The official Saudi Press Agency reported that the arrests had taken place since December and that all but five suspects were Saudi nationals.
The group had set up training sites in a remote area of the al-Qassim region and planned suicide bombings, it added.
Among the alleged targets was the US embassy in the capital, Riyadh.
The Gulf kingdom is part of a US-led coalition carrying out air strikes against IS militants, who control a large swath of Syria and Iraq.
'Deviant group'
The Saudi interior ministry statement quoted by SPA called IS a "deviant group" and said its supporters were seeking to "undermine the security of this country".
"They are ceaselessly seeking to achieve this through their criminal plans," it added.
The ministry said those arrested included 65 members of a cell involved in a plot to target "residential areas, and operations to incite sectarian sedition".
Another cell, which included 15 Saudis, was testing car bombs and planning attacks on security headquarters, soldiers and residential areas, the ministry added.
Two Syrians and a Saudi were also allegedly intending to launch a suicide car bomb attack on the US embassy before two of them were arrested in mid-March.
US diplomats halted all consular services for a week from 15 March at the embassy and the consulates in Jeddah and Dhahran, citing security concerns, external.
Shooting suspect held
Earlier on Tuesday, the interior ministry announced that police had arrested a suspected IS operative wanted for shooting dead two police officers in Riyadh earlier this month.
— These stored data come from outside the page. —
Calculated properties

Y5Te3 in Pnma
functional: r²SCAN
mass per unit volume: 6.18 g cm⁻³
signed distance to the hull of all other phases (positive above): 73 meV atom⁻¹
cohesive energy (E_coh): 4.53 eV/atom
total DOS at the Fermi energy: 0.68 per eV per atom

Pt2Se in Pnma, No. 62
functional: r²SCAN
mass per unit volume: 14.07 g cm⁻³
signed distance to the hull of all other phases (positive above): 303 meV atom⁻¹
cohesive energy (E_coh): 4.61 eV/atom
total DOS at the Fermi energy: 0.47 per eV per atom

Cu2GeS2Se2Zn in Pmn21, No. 31
functional: r²SCAN
mass per unit volume: 5.03 g cm⁻³
signed distance to the hull of all other phases (positive above): 7 meV atom⁻¹
cohesive energy (E_coh): 3.51 eV/atom

Zr21Ta14C35O in R3, no spin
functional: r²SCAN
mass per unit volume: 9.46 g cm⁻³
cohesive energy (E_coh): 7.95 eV/atom
total DOS at the Fermi energy: 0.234 per eV per atom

Nawaf al-Enezi, a Saudi citizen, was detained after police received a tip-off that he was at a hideout about 100km (60 miles) east of the capital. He was wounded by police gunfire during the operation.
Another suspect in the shooting of the policemen was arrested last week. He allegedly confessed that he was following orders from IS commanders.
Last November, IS leader Abu Bakr al-Baghdadi called on supporters to launch attacks in Saudi Arabia, but also referred to the country as "Bilad al-Haramayn" - the land of the two holy mosques, meaning Mecca and Medina.
He set out a target list which included the ruling Saud family, Western expatriates, and the country's Shia minority population whom Sunni jihadists view as heretics.
The following month, IS supporters said they had shot a Danish man in his car in Riyadh as he left work. A Canadian man was stabbed a week later in Dhahran.